FRANKLIN, Tenn.--()--Community Health Systems, Inc. (the “Company”) (NYSE: CYH) today announced that its wholly owned subsidiary, CHS/Community Health Systems, Inc. (the “Issuer”), amended the terms of its previously announced cash tender offer (the “Tender Offer”) for its outstanding 6.250% Senior Secured Notes due 2023 (the “2023 Notes”) to remove the $1,000 million tender cap (the “Tender Cap”), increasing the maximum aggregate principal amount of 2023 Notes that are subject to purchase under the Tender Offer from $1,000 million to any and all 2023 Notes outstanding.
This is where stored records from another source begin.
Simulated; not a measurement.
{"formula": "InGa4Al", "space_group": "C2/m", "property": "electric field gradients and quadrupole couplings", "method": {"name": "r²SCAN", "program": "dft", "known_error": "In our tests on 74 crystals, 83 quadrupole couplings of various elements lay typically 10% from the measured ones, and within 25% four times in five, though small ones can be far off."}, "notes": ["The gradients are for atoms at rest. Vzz is the tensor's principal value of largest size. A coupling is the size of eQVzz/h, for the isotope's tabulated quadrupole moment Q (Stone, IAEA, INDC(NDS)-0833, 2021). A site's number counts its element's sites in the structure's order.", "Spin–orbit coupling is left out, which can move the gradients at and beside In. In our tests it moved some heavy elements' by next to nothing, and Bi's in Bi₂Se₃ by over half."], "caution": "Some of these results are doubtful; see the notes after them.", "structure": {"cell": {"a": 12.581, "b": 9.331, "c": 4.261, "beta": 96.8}, "sites": [["In", "4i", 0.1206, 0, -0.0424], ["Ga", "4g", 0, 0.2619, 0], ["Ga", "4i", 0.2609, 0, 0.4974], ["Ga", "8j", 0.1325, 0.2554, 0.5231], ["Al", "4i", 0.385, 0, 0.03]], "relaxed_in": "r²SCAN", "starting_structure": "a calculated one from the Alexandria database"}, "values": {"sites": {"In": {"Vzz_1e21_V_per_m2": 2.3, "asymmetry": 0.29, "isotope": "115In", "quadrupole_coupling_size_MHz": 42.9, "highest_NQR_line_MHz": 7.09}, "Ga1": {"Vzz_1e21_V_per_m2": -3.43, "asymmetry": 0.52, "isotope": "69Ga", "quadrupole_coupling_size_MHz": 14.2, "highest_NQR_line_MHz": 7.4}, "Ga2": {"Vzz_1e21_V_per_m2": -5.24, "asymmetry": 0.44, "isotope": "69Ga", "quadrupole_coupling_size_MHz": 21.6, "highest_NQR_line_MHz": 11.2}, "Ga3": {"Vzz_1e21_V_per_m2": 1.88, "asymmetry": 0.89, "isotope": "69Ga", "quadrupole_coupling_size_MHz": 7.77, "highest_NQR_line_MHz": 4.37}, "Al": {"Vzz_1e21_V_per_m2": 0.29, "asymmetry": 0.99, "isotope": "27Al", "quadrupole_coupling_size_MHz": 1.04, "highest_NQR_line_MHz": 0.276}}}, "ground_state": {"method": "r²SCAN", "program": "dft", "energy_above_hull_meV_per_atom": 80, "magnetic_order": "none"}, "notes_on_the_results": {"notes": ["At Al, a coarser mesh of k-points changes the gradient by 11%.", "By Löwdin's projections, Al's p orbital along the axis of Vzz holds 0.58 electrons, and the two across it 0.58 each on average. These counts move charge from anions to cations, so they compare only between sites with like neighbours, and to about 0.03 electron. In our tests an imbalance of under 0.2 electron followed the gradient poorly.", "At In, Ga1, Ga2 and Ga3, a coarser mesh of k-points may change the gradient by up to a quarter, or by 0.04 × 10²¹ V/m² where it is small.", "Where the asymmetry is near 1, Vzz's sign and axis say little.", "The remaining notes are on the crystal's structure and ground state.", "The crystal's relaxation moved far from the starting structure."]}, "run_times": {"this_property": ["r²SCAN single point with electric field gradients, 2 runs (12 atoms): 17 s (384 k-points) and 29 s (768 k-points) on 16 vCPUs (Intel Xeon).", "r²SCAN single point (12 atoms, 384 k-points): 26 s on 16 vCPUs (Intel Xeon).", "Together these used 19 vCPU-minutes."]}}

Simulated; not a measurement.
{"formula": "CaCu4Al2", "space_group": "I4/mmm", "property": "relaxed structure and formation energy", "method": {"name": "r²SCAN", "program": "dft", "known_error": "On alloys and other crystals with few anions or none in our tests, it missed measured formation enthalpies by 0.05 eV per atom and volumes by 1.5% on average. Its competing phases and elements may have used any of our builds. Put on one zero, their energies agreed within 0.13 meV per atom in nine of ten, but about one magnetic run in fifty ended in another state."}, "notes": ["A learned potential took the relaxation's first steps, and DFT finished it. No distortion of lower symmetry was looked for, except any that an order of spins or orbitals brings, so the crystal may be unstable against one.", "The hull is built from a list of measured and predicted phases of these elements, in the same method. Most of those were relaxed by a learned potential and then loosely by DFT, which in a few left the potential's cell as it was.", "In our tests the cohesive energies of 22 transition metals missed by 0.4 eV per atom on average, and a compound carries its elements' errors in proportion.", "The states at the Fermi level are averaged over about 0.1 eV.", "The formation energy is relative to fcc Ca, fcc Cu and fcc Al.", "Our list of phases has no other structure of this formula, so none was compared."], "structure": {"cell": {"a": 6.352, "c": 5.164}, "sites": [["Ca", "2a", 0, 0, 0], ["Cu", "8h", 0.309, 0.309, 0], ["Al", "4d", 0, 0.5, 0.25]], "relaxed_in": "r²SCAN", "before_relaxation": {"source": "a calculated one from the Alexandria database", "space_group": "I4/mmm", "cell": {"a": 6.424, "c": 5.203}, "sites": [["Ca", "2a", 0, 0, 0], ["Cu", "8h", 0.3089, 0.3089, 0], ["Al", "4d", 0, 0.5, 0.25]]}}, "values": {"formation_energy_eV_per_atom": -0.247, "energy_above_hull_meV_per_atom": 30, "cohesive_energy_eV_per_atom": 3.8, "band_gap_eV": 0.0, "states_at_fermi_level_per_eV_per_atom": 0.3, "unenhanced_sommerfeld_coefficient_mJ_per_K2_per_mol_of_atoms": 0.7, "density_g_per_cm3": 5.55, "volume_Å3_per_atom": 14.88, "magnetic_order": "none", "dimensions_of_bonding": 3, "is_polar": false, "nearest_neighbours_Å": {"Cu–Cu": 2.43, "Al–Al": 2.58, "Ca–Cu": 2.78}, "neighbours": {"Ca": "12 Cu (4 at 2.78 and 8 at 3.10 Å)", "Cu": "4 Cu (2 at 2.43 and 2 at 2.79 Å), 4 Al at 2.64 Å and 3 Ca (1 at 2.78 and 2 at 3.10 Å)", "Al": "2 Al at 2.58 Å and 8 Cu at 2.64 Å"}, "shortest_distances_of_other_pairs_Å": {"Ca–Al": 3.43}, "lowest_mixture_of_other_formulas": [{"formula": "CaCu6Al5", "space_group": "Fddd", "share_of_atoms": 0.536, "formation_energy_eV_per_atom": -0.342, "structure_is_by_analogy": true}, {"formula": "CaCu2Al", "space_group": "P6_3/mmc", "share_of_atoms": 0.25, "formation_energy_eV_per_atom": -0.279, "structure_is_from": "Alexandria"}, {"formula": "CaCu5", "space_group": "P6/mmm", "share_of_atoms": 0.214, "formation_energy_eV_per_atom": -0.115, "structure_is_from": "the Materials Project"}], "energy_above_that_mixture_meV_per_atom": 30}, "notes_on_the_results": {"notes": ["The relaxed crystal is itself among the listed phases, one from Alexandria.", "No lower state came from starting with parallel spins.", "Its electrons could fill whole bands, but these overlap the next by at least 1.93 eV."]}, "run_times": {"relaxation_and_ground_state": ["The learned potential PET-MAD, first guess at the structure, which DFT may not use (7 atoms): 16 s on 4 vCPUs (AMD EPYC).", "r²SCAN single point, 5 runs (7 atoms): from 6 s (7×7×7 k-mesh, light settings) to 12 s (7×7×7 k-mesh, spin-polarised, light settings) on 4 vCPUs (AMD EPYC), summing to 45 s.", "r²SCAN relaxation (7 atoms, 320 k-points, 6 steps): 12 s on 4 vCPUs (AMD EPYC).", "r²SCAN relaxation (7 atoms, 864 k-points, 4 steps): 8 s on 16 vCPUs (AMD EPYC).", "r²SCAN single point with band energies (7 atoms, 8×8×8 k-mesh, bands at 216 k-points): 14 s on 4 vCPUs (AMD EPYC).", "Together these used 7.9 vCPU-minutes."]}}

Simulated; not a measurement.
{"formula": "C8H16Cl2O2Pt", "space_group": "C2/c", "property": "Bader charges", "method": {"name": "r²SCAN+rVV10, with Bader's analysis of the density", "program": "our DFT code", "known_error": "In our tests on over 100 crystals, our DFT code's and VASP's mean charges of an element differed by 0.01 e in the median, and by about 0.3 e at most, in perchlorates, where our DFT code's match a calculation with all the electrons."}, "notes": ["Sites are numbered by element in the order of the structure's list, and are given only where an element's atoms differ by 0.05 e or more.", "A Bader charge is not an oxidation state: in a salt it's usually smaller, and in an alloy it also counts how the atoms share the space.", "Our own script averages the atoms' charges, and gives any maximum of the density on a bond between two like atoms of a non-metal or metalloid to those atoms.", "The values leave out spin–orbit coupling.", "The remaining notes are on the crystal's structure and ground state.", "In a crystal of molecules, the gap in r²SCAN+rVV10 was typically 35 to 45% narrower than by G₀W₀ in our tests.", "With spin–orbit coupling a gap in r²SCAN+rVV10 is usually too narrow, so it needn't be nearer the real one than the gap without."], "values": {"mean_charges_e": {"Pt": 0.51, "H": 0.06, "C": 0.25, "O": -1.15, "Cl": -0.6}, "charges_of_unlike_sites_e": {"H1": 0.08, "H2": 0.08, "H3": 0.03, "H4": 0.1, "H5": 0.03, "H6": 0.02, "H7": 0.09, "H8": 0.09, "C1": -0.01, "C2": 0.66, "C3": -0.01, "C4": 0.34}, "mean_basin_volumes_Å3": {"Pt": 22.1, "H": 6.5, "C": 9.1, "O": 13.8, "Cl": 31.4}}, "structure": {"cell": {"a": 15.798, "b": 7.107, "c": 10.458, "beta": 99.59}, "sites": [["Pt", "4e", 0, 0.0254, 0.25], ["H", "8f", 0.0297, 0.4384, 0.4062], ["H", "8f", 0.0287, 0.236, 0.5007], ["H", "8f", 0.1324, 0.4571, 0.6192], ["H", "8f", 0.1278, 0.1608, 0.1019], ["H", "8f", 0.1861, 0.4871, 0.4845], ["H", "8f", 0.1922, 0.2704, 0.5689], ["H", "8f", 0.1928, 0.0008, 0.2087], ["H", "8f", 0.2374, 0.22, 0.1659], ["C", "8f", 0.0696, 0.3184, 0.4469], ["C", "8f", 0.0828, 0.2079, 0.3313], ["C", "8f", 0.1502, 0.3881, 0.5344], ["C", "8f", 0.1798, 0.1478, 0.1838], ["O", "8f", 0.156, 0.2411, 0.2968], ["Cl", "8f", 0.0975, 0.2132, 0.8432]], "relaxed_in": "r²SCAN+rVV10", "starting_structure": "a measured one from the Crystallography Open Database"}, "ground_state": {"method": "r²SCAN+rVV10", "program": "our DFT code", "energy_above_hull_meV_per_atom": 161, "magnetic_order": "none"}, "notes_on_the_results": {"notes": ["The remaining notes are on the crystal's structure and ground state.", "Its volume ends 6% smaller than in the measured structure from which it began. The calculation leaves out thermal and zero-point expansion."]}, "run_times": {"this_property": ["Our DFT code, r²SCAN+rVV10 single point with Bader charges (58 atoms, 72 k-points): 27 s on 16 vCPUs (Intel Xeon)."]}}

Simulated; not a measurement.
{"formula": "Zr3PS3", "space_group": "I4_132", "property": "refractive index and optical absorption", "method": {"name": "r²SCAN by independent particles, moved to HSE06's gap, without excitons, local fields, phonons or spin–orbit coupling", "program": "dft", "known_error": "In our tests on 54 crystals with direct gaps over 1.2 eV, it missed the refractive index measured below the gap by 3% on average, while Abbe numbers were about a quarter too high, and absorption near the edge was often only half the measured."}, "notes": ["Coordinates of k are in the reciprocal axes of the conventional cell."], "caution": "Some of these results are doubtful; see the notes after them.", "structure": {"cell": {"a": 10.423}, "sites": [["Zr", "24g", 0.125, 0.12, 0.37], ["P", "8a", 0.125, 0.125, 0.125], ["S", "24h", 0.125, 0.3762, 0.8738]], "relaxed_in": "r²SCAN", "starting_structure": "a calculated one from the Alexandria database"}, "values": {"refractive_index_at_long_wavelengths": 6.68, "electronic_permittivity": 44.6, "refractive_index_at_589_nm": 1.49, "abbe_number": null, "onset_of_direct_absorption_at_1_per_μm_eV": 0.54, "onset_above_band_gap_eV": 0.3, "onset_of_direct_absorption_at_10_per_μm_eV": 0.57, "direct_absorption_at_589_nm_per_μm": 55, "efficiency_of_an_ideal_solar_cell_0.5_μm_thick_by_direct_absorption_percent": 2.4}, "ground_state": {"method": "r²SCAN", "program": "dft", "energy_above_hull_meV_per_atom": 0, "magnetic_order": "none"}, "notes_on_the_results": {"notes": ["Every transition is moved up by 0.16 eV, which makes the least direct gap 0.54 eV, as in HSE06. The band gap in HSE06 is 0.24 eV, and without phonons nothing is absorbed between the two.", "The transition across r²SCAN's least direct gap, at a point near k = (0.33, 0.33, 0.33), is allowed: its Kane energy 2|p|²/m is 1.04 eV, as a mean over polarisations. That is summed over the 2 transitions within about 0.03 eV of the lowest.", "Up to 8 eV, the mean ε₂, smoothed by 0.1 eV, has peaks of 61 at 0.8 eV, 7.3 at 3.0 eV and 8.5 at 5.1 eV.", "Light of 589 nm lies above the direct gap, so the index there is the real part of a complex one, which we haven't tested and which can change fast with the wavelength. The index rises by 0.1829 from 656 to 486 nm, for an Abbe number of 2.7, which doesn't count, since the crystal absorbs at or near those wavelengths.", "Sunlight (AM1.5G) offers 69.0 mA/cm² above the band gap of 0.24 eV, of which a film 500 nm thick on a mirror, with no reflection at its front, absorbs 65.4 by direct transitions. With only the radiative loss of a perfect absorber with that gap, a film's efficiency would be 2.4%.", "The onsets share the error of HSE06's gap. In our tests on 27 semiconductors to which it gave under 1 eV, HSE06 missed the measured gap by 0.2 eV on average.", "The remaining notes are on the crystal's structure and ground state.", "In r²SCAN, a gap as narrow as this crystal's is often half the real one, or less."]}, "run_times": {"this_property": ["HSE06 single point with band energies, 3 runs (28 atoms, 3×3×3 k-mesh): from 93 s to 2.0 min (both of those: bands at 5 k-points) on 16 vCPUs (AMD EPYC), summing to 5.5 min.", "r²SCAN single point with independent-particle optics (28 atoms, 4×4×4 k-mesh, 287 bands, k·p interpolation between the k-points): 2.3 min on 4 vCPUs (AMD EPYC).", "r²SCAN single point with independent-particle optics (28 atoms, 4×4×4 k-mesh, 1 k-point for the optics, 94 empty bands): 60 s on 4 vCPUs (AMD EPYC).", "Together these used 1.7 vCPU-hours."]}}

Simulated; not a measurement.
{"formula": "Zr2Ti4In3N3", "space_group": "C2/c", "property": "plasma frequency and Fermi velocity", "method": {"name": "r²SCAN", "program": "The DFT code and BoltzTraP2 26.3.1", "known_error": "In our tests on 28 metals, its plasma frequencies missed the measured ones by 13% in the median and were mostly too high, most of all in the magnets Fe and FeSn, at 1.7 and 2.6 times the measured."}, "notes": ["BoltzTraP2 interpolated the bands from 3282 irreducible k-points. The sums over the Fermi surface are at 300 K, without spin–orbit coupling. The plasma frequency is Drude's, unscreened. All electrons are taken to have one mean free path λ, which isn't calculated. Correlations that make electrons heavier are left out."], "structure": {"cell": {"a": 9.459, "b": 5.46, "c": 14.585, "beta": 102.52}, "sites": [["Zr", "8f", 0.0511, 0.082, 0.9093], ["Ti", "8f", 0.1091, 0.4135, 0.0764], ["Ti", "8f", 0.2259, 0.4188, 0.4236], ["In", "4e", 0, 0.5489, 0.25], ["In", "8f", 0.1844, 0.1009, 0.2512], ["N", "4c", 0.25, 0.25, 0], ["N", "8f", 0.0858, 0.2569, 0.5]], "relaxed_in": "r²SCAN", "starting_structure": "a calculated one from the Open Quantum Materials Database"}, "values": {"plasma_frequency_eV": 2.31, "rms_fermi_velocity_1e5_m_per_s": 2.54, "resistivity_times_mean_free_path_1e-16_ohm_m2": 25.3, "lowest_plasma_frequency_eV": 2.25, "highest_plasma_frequency_eV": 2.34, "resistivity_times_mean_free_path_along_best_axis_1e-16_ohm_m2": 24.0, "resistivity_times_mean_free_path_along_worst_axis_1e-16_ohm_m2": 26.2}, "ground_state": {"method": "r²SCAN", "program": "dft", "energy_above_hull_meV_per_atom": 17, "magnetic_order": "none"}, "notes_on_the_results": {"notes": ["The plasma frequency is 2.25 eV at 18° from the normal to the ab plane and 2.34 across that direction, with a root mean square of 2.31. On their own k-mesh, these sums have 0.49 states per eV and atom at the Fermi level.", "The resistivity times λ is 24.0 × 10⁻¹⁶ Ω m² along c, 25.8 along b and 26.2 normal to the bc plane, with a harmonic mean of 25.3."]}, "run_times": {"this_property": ["r²SCAN single point with band energies, 11 runs (24 atoms, 120 k-points): from 36 s (bands at 61 k-points) to 3.1 min (bands at 1,094 k-points) on 16 vCPUs, summing to 20 min.", "BoltzTraP2, band interpolation and Boltzmann transport, 4 runs (24 atoms, 12 bands): from 4 s (61 irreducible k-points) to 9 s (1,214 irreducible k-points) on 4 vCPUs (AMD EPYC), summing to 22 s.", "BoltzTraP2, band interpolation and Boltzmann transport (24 atoms, 12 bands, 3,282 irreducible k-points): 48 s on 32 vCPUs (AMD EPYC).", "Together these used 5.8 vCPU-hours."]}}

The Issuer intends to fund the Tender Offer with the net proceeds from its previously announced senior secured notes offering, which was upsized from $1,050 million to $2,800 million.

Consistent with removing the Tender Cap and increasing the maximum aggregate principal amount of 2023 Notes that are subject to purchase under the Tender Offer, the Issuer has amended the financing condition of the Tender Offer to provide that the Issuer’s obligation to accept for purchase, and pay for, 2023 Notes validly tendered and not validly withdrawn is conditioned upon, among other things, the condition that the Issuer has completed a debt financing on terms and conditions satisfactory to it yielding gross cash proceeds of $2,800 million or more.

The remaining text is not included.